After all, monasteries are essentially locked down all the time, and the only people complaining are those who never really wanted to be there in the first place. The ones who are there by choice are not complaining about the poverty implicit in such a situation, either.

In fact, any true monk takes a vow of poverty just for the privilege of being in lock-down. Implicit in the monastery deal is that there will be a community of supporters to take up the slack, of course, at least in Buddhism, and that is the sore spot for any Western culture, which tend to avoid class distinctions, even, or especially, when the class involved is a priestly one.

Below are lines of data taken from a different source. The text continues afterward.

Calculated properties

BeGeN2 in P-42c, No. 112, temperature: 300; DFT-r2SCAN; lattice thermal conductivity in its best direction at 300 K by the Boltzmann equation in r2SCAN: 77.81 W/(m K); mean lattice thermal conductivity with one isotope of each element at 300 K by the Boltzmann equation in r2SCAN: 89.08 W/(m K); share of the heat-carrying phonons' scattering that is by four-phonon collisions at 300 K by the Boltzmann equation in r2SCAN: 1.1 %; free path beyond which half of the heat is carried at 300 K by the Boltzmann equation in r2SCAN: 233.7 nm; lattice thermal conductivity along a at 300 K by the Boltzmann equation in r2SCAN: 67.98 W/(m K); lattice thermal conductivity along b at 300 K by the Boltzmann equation in r2SCAN: 67.98 W/(m K)
Th-Tl compound ThTl3 in Pm-3m, No. 221; linear response in PBEsol, with spin-orbit coupling; electron-phonon coupling λ, with spin-orbit coupling: 0.56
chromium vanadium oxide (Cr3VO6) in R3, No. 146; r2SCAN+U+rVV10; largest atomic moment: 2.40 μB; magnetisation: 0.12 T; lead of parallel spins over the best other order: -34 meV per magnetic atom
barium niobium fluoride (BaNbF7) in P21/m, No. 11; DFT-HSE06; calculated least direct gap: 7.02 eV
BaGa4O7 in C2/c; DFT-r2SCAN; lattice thermal conductivity along a at 300 K by the Boltzmann equation in r2SCAN: 3.99 W/(m K); lattice thermal conductivity along b at 300 K by the Boltzmann equation in r2SCAN: 3.70 W/(m K); lattice thermal conductivity along c at 300 K by the Boltzmann equation in r2SCAN: 6.09 W/(m K); free path beyond which half of the heat is carried at 300 K by the Boltzmann equation in r2SCAN: 54.9 nm; mean lattice thermal conductivity with one isotope of each element at 300 K by the Boltzmann equation in r2SCAN: 4.64 W/(m K); share of the heat-carrying phonons' scattering that is by four-phonon collisions at 300 K by the Boltzmann equation in r2SCAN: 12.3 %
rhodium niobium oxide (RhNbO4) in I41md, No. 109; DFT-r2SCAN; calculated least direct gap: 1.22 eV
Mn2Fe3Co3 in Pmmm; DFT-r2SCAN; largest atomic moment: 3.26 μB; magnetisation: 2.45 T; size of the spin polarisation at Fermi level: 35 %; lead of parallel spins over the best other order: 78 meV per magnetic atom
ZnB2O4 in I-4, No. 82, temperature: 300, mass of: Zn, mass: 10.8; Boltzmann equation in r2SCAN, with Zn's mass set to 10.8; mean lattice thermal conductivity at 300 K by the Boltzmann equation in r2SCAN, with one element's mass changed: 56.25 W/(m K); lattice thermal conductivity in its best direction at 300 K by the Boltzmann equation in r2SCAN, with one element's mass changed: 56.44 W/(m K); lattice thermal conductivity in its worst direction at 300 K by the Boltzmann equation in r2SCAN, with one element's mass changed: 55.86 W/(m K); ratio of the best direction's lattice thermal conductivity to the worst's at 300 K by the Boltzmann equation in r2SCAN, with one element's mass changed: 1.01; mean lattice thermal conductivity with one isotope of each element at 300 K by the Boltzmann equation in r2SCAN, with one element's mass changed: 57.30 W/(m K); mean width of the phonons, as a share of their frequency, at 300 K by the Boltzmann equation in r2SCAN, with one element's mass changed: 0.58 %
yttrium bismuth telluride (Y2BiTe) in R-3m, No. 166; DFT-r2SCAN; density: 7.00 g/cm³; energy above competing phases: 7 meV/atom; cohesive energy: 4.55 eV/atom; states at Fermi level: 0.41 per eV per atom
ordered AgGeSbSe2.5S0.5(010) slab in Pc, No. 7; DFT-r2SCAN; ionization energy: 5.36 eV
rhodium vanadium oxide (RhVO4) in Pnc2, No. 30; r2SCAN+U; bulk modulus: 218 GPa
Hg(IO3)2 in P21/c, No. 14; r2SCAN+rVV10; volume: 15.2 Å³ per atom; vs experiment: Hg(IO3)2 (P21): volume = 15.78 Å³/atom (diffraction)
lithium titanium sulfide (Li4Ti3S8) in R-3m, No. 166; DFT-r2SCAN; volume: 17.1 Å³ per atom
ZnSc2S4 in Fd-3m; DFT-r2SCAN; calculated least direct gap: 0.93 eV; vs experiment: band gap = 2.1 eV (spinel)
Mg2GeS4 in Imma; G₀W₀@r2SCAN (with r2SCAN's spin-orbit coupling added); calculated least direct gap by G0W0 with spin-orbit coupling: 1.69 eV; calculated excess of the least direct gap over the band gap by G0W0 with spin-orbit coupling: 0.03 eV
ordered Mg0.25Hg0.25Cd0.5Se in I-42m, No. 121; Boltzmann equation in r2SCAN+rVV10; share of the lattice thermal conductivity that is tunnelling between modes at 300 K by the Boltzmann equation in r2SCAN: 7.70 %; ratio of the best direction's lattice thermal conductivity to the worst's at 300 K by the Boltzmann equation in r2SCAN: 1.05; lattice thermal conductivity in its worst direction at 300 K by the Boltzmann equation in r2SCAN: 1.32 W/(m K); mean width of the phonons, as a share of their frequency, at 300 K by the Boltzmann equation in r2SCAN: 3.64 %; mean lattice thermal conductivity at 300 K by the Boltzmann equation in r2SCAN: 1.36 W/(m K)
AgAsS in Pnma, No. 62; DFT-r2SCAN; volume: 23.4 Å³ per atom
thulium hydride (TmH2) in Fm-3m, No. 225; DFT-PBEsol; formation energy: -0.78 eV per atom; vs experiment: formation enthalpy = -224 kJ/mol
indium tungsten oxide (In2W3O12) in Pm, No. 6; DFT-r2SCAN (remark: without LO-TO splitting); highest zone-center phonon: 1045 cm⁻¹
Zn2P2O7 in P-1; r2SCAN, harmonic; lowest optical phonon at Γ (negative if imaginary) by r2SCAN: 82 cm⁻¹; highest phonon at Γ without the LO shift by r2SCAN: 1137 cm⁻¹; lowest phonon among the waves that double the cell (negative if imaginary) by r2SCAN: -33 cm⁻¹; most imaginary phonon (negative, or 0 if there is none) by r2SCAN: -33 cm⁻¹; top of the phonon spectrum by r2SCAN: 1241 cm⁻¹
Y3Te2I in P-3m1, No. 164; r2SCAN+rVV10; magnetic moment: 0.00 μB per atom
ordered In0.5Al0.5TeI in Pc, No. 7; r2SCAN+rVV10 with independent particles and HSE06's gap; spread of the onset of absorption between polarisations: 0.62 eV; electronic permittivity by independent particles: 5.93; limiting solar efficiency of a film 500 nm thick: 15.3 %; absorption coefficient at 589 nm: 0.00 per μm
magnesium aluminum carbide (Mg2AlC) in R-3m, No. 166; DFT-r2SCAN; density: 2.25 g/cm³; energy above competing phases: 68 meV/atom; cohesive energy: 3.71 eV/atom; states at Fermi level: 0.16 per eV per atom
CuTeBrCl4 in C2, No. 5; r2SCAN+U+rVV10; bulk modulus: 19 GPa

I suppose this system works best, then, in SE Asia, where people are accustomed to such a system, and who find much value in it. I personally would probably prefer to grow my own food, if given the chance, even as a monk, and that is what many Buddhist monks in Japan do, if I’m not mistaken. I’m not sure about China or Taiwan, but I’ve never seen monks doing the morning alms walk in either, of that I am sure, ditto Korea, especially the north, haha.

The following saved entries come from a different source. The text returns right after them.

Calculated properties

- Sc3PbB in Pm-3m, r2SCAN structure: r²SCAN + SOC + Boltzmann transport with a constant relaxation time (remark: the same calculation in r2SCAN missed its lab check on Hall coefficients for a constant mean free path; the mean Hall coefficient's sign depends on the scattering that is assumed) low-field ordinary Hall constant at 295 K (positive if hole-like) -23.6 ×10⁻¹⁰ m³/C
- amorphous Si3N4 with 4.3 NH2 and 4.3 NH per nm², Mo(CO)6 adsorbed on a full inhibitor layer of HCOOH (bound by HCOOH + NH2* → CHO2* + NH3; 4.3 per nm²), 1.16 nm² cell, gas at 10 Pa: transition-state theory on ωB97M-V//r²SCAN+rVV10 (remark: not checked against measurements; one patch of a glass that a learned potential made; the slab has a lower form; with estimated vibrations) log10 of the equilibrium fractional coverage by the intact molecule at 250 °C, ignoring reactions -7.4
- bare TiN(100), ordered monolayer of the phosphonic acid C11H25O3P (R-PO(OH)2 → RPO3H* + ½ H2, R = undecyl), 3.2 molecules per nm², 2 per cell: BEEF-vdW on rev-vdW-DF2 geometries (remark: this kind of calculation missed its lab check; such changes were mostly too negative) change in work function after coating (Δφ) 0.43 eV
- low-density amorphous structure of InGaZnO4 at 5.53 grams per cubic centimetre, O atom (bonded to 1 Ga and 3 Zn; 2.75 Å from the defect) at an O vacancy holding two H (charge +2; as one H on metal and a hydroxyl; the missing O was bonded to 2 In and 1 Zn; nearest metals In at 2.1 Å, In at 2.1 Å, Zn at 2.6 Å, Zn at 3.6 Å and Zn at 3.6 Å): HSE06 on r²SCAN geometries (remark: such values missed their lab check; a learned potential made the glass) C_Q(¹⁷O) 2.94 MHz
- trimethylsilylated amorphous SiO2 (2.1 OSi(CH3)3 nm⁻², 2.1 OH nm⁻²), etch step (*O)3Si(OH) + HF(g) → (*O)2SiF(OH) + *OH (HF breaking the Si-O back bond), initial coordination shell of the reacting Si: 4 O at 1.60, 1.61, 1.62 and 1.65 Å, scissile bond 1.60 Å, supercell area 1.45 nm²: HSE06-D3(BJ)//r²SCAN+rVV10 with a ωB97M-V cluster correction (remark: r2SCAN+rVV10 missed its lab check on barriers; one patch of a glass that a learned potential made; one site of one small amorphous model) activation energy from the adsorbed state 1.49 eV, transition-state energy relative to the separated reactants 1.08 eV, reverse barrier 0.54 eV
- native oxide of tungsten, modeled as amorphous WO3 with 4.1 OH per nm², reaction Hf(MeCp)2Me2 → Hf(MeCp)2Me* + Me* (Hf(MeCp)2Me2 = dimethylbis(methylcyclopentadienyl)hafnium), 1.46 nm² supercell, gas pressure 10 Pa: transition-state theory on optB88-vdW//r²SCAN+rVV10 (remark: r2SCAN+rVV10 missed its lab check on sticking probabilities; one patch of a glass that a learned potential made; the product can fall back, so it assumes a further step that takes 1 s; with estimated vibrations) lg(r_net / s⁻¹) per site, competing pathways excluded, T = 150 °C 2.1, lg(r_net / s⁻¹) per site, competing pathways excluded, T = 250 °C -0.6, lg(r_net / s⁻¹) per site, competing pathways excluded, T = 350 °C -2.9, lg(r_net / s⁻¹) per site, competing pathways excluded, T = 450 °C -4.6
- the gas-phase reaction Hf(MeCp)Me3 → Hf(MeCp)Me2 + Me: ωB97M(2)//PBE0-D3(BJ) (remark: not checked against measurements) reaction enthalpy for bond cleavage at 298 K 332.8 kJ/mol
- Wulff shape of polar orthorhombic (Pca21) Hf0.5Zr0.5O2, polar axis c, bare, built from the faces (001), (010), (011), (100), (101), (110), (111): r²SCAN+rVV10 (remark: not checked against measurements) area share of the (101) faces 0.0 %
- gas-phase reaction HfCl3(NiPr2) → HfHCl3 + iPrN=CMe2: transition-state theory on PBE0-D3(BJ) (remark: not checked against measurements; the saddle lies below the separated products) log10[k∞(200 °C)/s⁻¹] -5.8, log10[k∞(300 °C)/s⁻¹] -2.4, log10[k∞(400 °C)/s⁻¹] 0.0
- surface-bound SiBr3I on silicon-terminated tetragonal MoSi2(112): rev-vdW-DF2 (remark: an adsorbate has partly split) d_min(Br–Si), adsorbate Br to surface Si 2.33 Å, d_min(I–Si), adsorbate I to surface Si 2.61 Å, length of the longest Br-Si bond within the adsorbed species 2.86 Å, d(Si–I) in the adsorbate 2.90 Å
- SiCl3CH3* dissociation to CH3* and SiCl3* on the silicon-terminated (021) surface of C49-phase TiSi2 (a < c < b setting): harmonic transition-state theory on RPBE//rev-vdW-DF2 base-10 logarithm of the per-site reverse rate constant in s⁻¹ at 300 °C and unit coverages -7.5, log10 of the reaction probability per incident gas molecule at 300 °C -24.7
- gas-phase dissociative electron attachment e⁻ + TaCl4(SMe) → TaCl3(SMe) + Cl⁻: r²SCAN-D4//ωB97X-D3(BJ) (remark: not checked against measurements) reaction threshold energy from thermochemistry at 0 K 0.17 eV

And for those who are in lock-down, but not by choice, maybe you should consider that as an attractive option, if only temporarily, for many non-monks also pay for the privilege of extended retreats. And while it is tempting to march in the streets right now in the name of rights and justice, that may not be the wisest option, and I’m not sure how much good it does, anyway, especially when some people of lesser ideals are obviously taking advantage of the uncertainties implicit, thus making the idealists complicit.

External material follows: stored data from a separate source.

First-principles data

| Formula | Symmetry | System | measured | Theory | Remark | Result |
|---|---|---|---|---|---|---|
| GePbCSn | P3m1, #156 | - | - | DFT-r2SCAN | - | density of electronic states g(E) within roughly 0.2 eV on either side of the Fermi level 0.481 states/eV per atom; mean carrier speed at the Fermi energy 6.863 10⁵ m/s |
| Co2OS | P-6m2 | at 5 GPa | - | DFT-PBEsol | doubtful | density of electronic states g(E) within roughly 0.2 eV on either side of the Fermi level 0.585 states/eV per atom |
| Sn2NbTl | P63mc, #186 | - | - | DFT-PBE | - | density of electronic states g(E) within roughly 0.2 eV on either side of the Fermi level 0.569 states/eV per atom |
| ZrTaTe4 | P2/m, #10 | in the TaPtTe4 lattice | - | PBE+D3(BJ) | - | density of electronic states g(E) within roughly 0.2 eV on either side of the Fermi level 0.628 states/eV per atom |
| HfCr2N3 | I4/mmm | - | - | WC | - | density of electronic states g(E) within roughly 0.2 eV on either side of the Fermi level 0.427 states/eV per atom; spin polarisation near the Fermi level 32.12 %; largest atomic spin magnetic moment 2.446 Bohr magnetons |
| LiCs2AsI6 | P4/mmm, #123 | +1% isotropic strain within the (001) plane | - | PBE+D3(BJ) | - | density of electronic states g(E) within roughly 0.2 eV on either side of the Fermi level 0.369 states/eV per atom |
| Ti3Nb2C2N3 | Imm2 | -2.25% biaxial strain in the (001) plane | - | DFT-r2SCAN | - | density of electronic states g(E) within roughly 0.2 eV on either side of the Fermi level 0.391 states/eV per atom; strain energy per atom 19.92 meV/atom; average in-plane stress (σxx + σyy)/2 (tensile > 0) -13.90 GPa |
| TaHfC2 | P4/mmm, #123 | - | TaHfC2 (alloy, Fm-3m): Young's modulus = 523.8 GPa | AM05 | - | density of electronic states g(E) within roughly 0.2 eV on either side of the Fermi level 0.266 states/eV per atom; mean carrier speed at the Fermi energy 8.034 10⁵ m/s; Voigt–Reuss–Hill shear modulus 225.6 GPa; Young's modulus (Voigt–Reuss–Hill average) 541.9 GPa; elastic constant C11 582.5 GPa; elastic constant C12 207.3 GPa |
| Al7Ga | Cmmm, #65 | -3% uniaxial deformation along [010] | - | DFT-PBEsol | - | density of electronic states g(E) within roughly 0.2 eV on either side of the Fermi level 0.409 states/eV per atom |
| Mo3W4 | Fmm2, #42 | -2% uniaxial deformation along [010] | - | rSCAN | - | density of electronic states g(E) within roughly 0.2 eV on either side of the Fermi level 0.468 states/eV per atom; strain energy per atom 7.877 meV/atom; tension-positive uniaxial stress -7.630 GPa |
| NbTiHf2N4 | Pmmm, #47 | +1% isotropic strain within the (100) plane | - | PW91 | - | density of electronic states g(E) within roughly 0.2 eV on either side of the Fermi level 0.399 states/eV per atom |
| Hf3Mo2N5 | Immm | on the lattice of Hf3Ti2N5 | - | PW91 | - | density of electronic states g(E) within roughly 0.2 eV on either side of the Fermi level 0.436 states/eV per atom |
| MgPtY | P-62m, #189 | - | - | DFT (LDA) | - | density of electronic states g(E) within roughly 0.2 eV on either side of the Fermi level 0.751 states/eV per atom |
| Bi5Hf3La | P-62m, #189 | 3 GPa | - | DFT-PBE | - | density of electronic states g(E) within roughly 0.2 eV on either side of the Fermi level 0.489 states/eV per atom |
| Li4Mg2PbSn | R-3m | - | - | DFT-PBEsol | - | density of electronic states g(E) within roughly 0.2 eV on either side of the Fermi level 0.230 states/eV per atom |
| PbLi2NAs | P4/mmm, #123 | (001) in-plane biaxial strain of +1%, no out-of-plane cell relaxation | - | optB88-vdW | - | density of electronic states g(E) within roughly 0.2 eV on either side of the Fermi level 0.673 states/eV per atom; strain energy per atom 1.639 meV/atom; average in-plane stress (σxx + σyy)/2 (tensile > 0) 1.455 GPa |
| AlOs2Ta | Fm-3m, #225 | in the VOs2Al lattice | - | DFT (LDA) | - | density of electronic states g(E) within roughly 0.2 eV on either side of the Fermi level 0.075 states/eV per atom |
| NiAs-type PbPt | - | - | - | WC | - | density of electronic states g(E) within roughly 0.2 eV on either side of the Fermi level 0.526 states/eV per atom |
| BiSnCuPd | P3m1, #156 | in the AuCuSnBi lattice | - | LAK | - | density of electronic states g(E) within roughly 0.2 eV on either side of the Fermi level 0.393 states/eV per atom |
| Pd4SiGe | P-6m2, #187 | 9 GPa | - | DFT-PBE | - | density of electronic states g(E) within roughly 0.2 eV on either side of the Fermi level 0.447 states/eV per atom |
| CdAg7 | Cmmm, #65 | - | - | revPBE | - | density of electronic states g(E) within roughly 0.2 eV on either side of the Fermi level 0.267 states/eV per atom |
| NiIrGeSi | Pmc21, #26 | +3.6% uniaxial deformation along [001], cell otherwise fixed | - | DFT (LDA) | - | density of electronic states g(E) within roughly 0.2 eV on either side of the Fermi level 0.357 states/eV per atom; tension-positive uniaxial stress 11.60 GPa |
| NiSi2 | Fm-3m | -1.6% biaxial strain in the (110) plane | - | DFT-r2SCAN | - | density of electronic states g(E) within roughly 0.2 eV on either side of the Fermi level 0.264 states/eV per atom; mean carrier speed at the Fermi energy 6.482 10⁵ m/s |
| RuIrNi | P3m1 | - | - | DFT-PBEsol | - | density of electronic states g(E) within roughly 0.2 eV on either side of the Fermi level 1.413 states/eV per atom; mean carrier speed at the Fermi energy 3.570 10⁵ m/s |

In desperate political situations, aren’t the best remedies economic, i.e. boycott and/or divestment, or at least disinvestment? Isn’t that what changed the government in South Africa (if not the economy)? Isn’t that what drove the British out of India? People ask what is the Buddhist response to injustice…

The Buddhist response to injustice is to provide a refuge to make you a better person, so that you will make good decisions. Nothing is gained by hate or anger or violence, and that includes language. Now is the time to create a new society, calmly and soberly and without prejudice. Reject the drama. Embrace the dharma.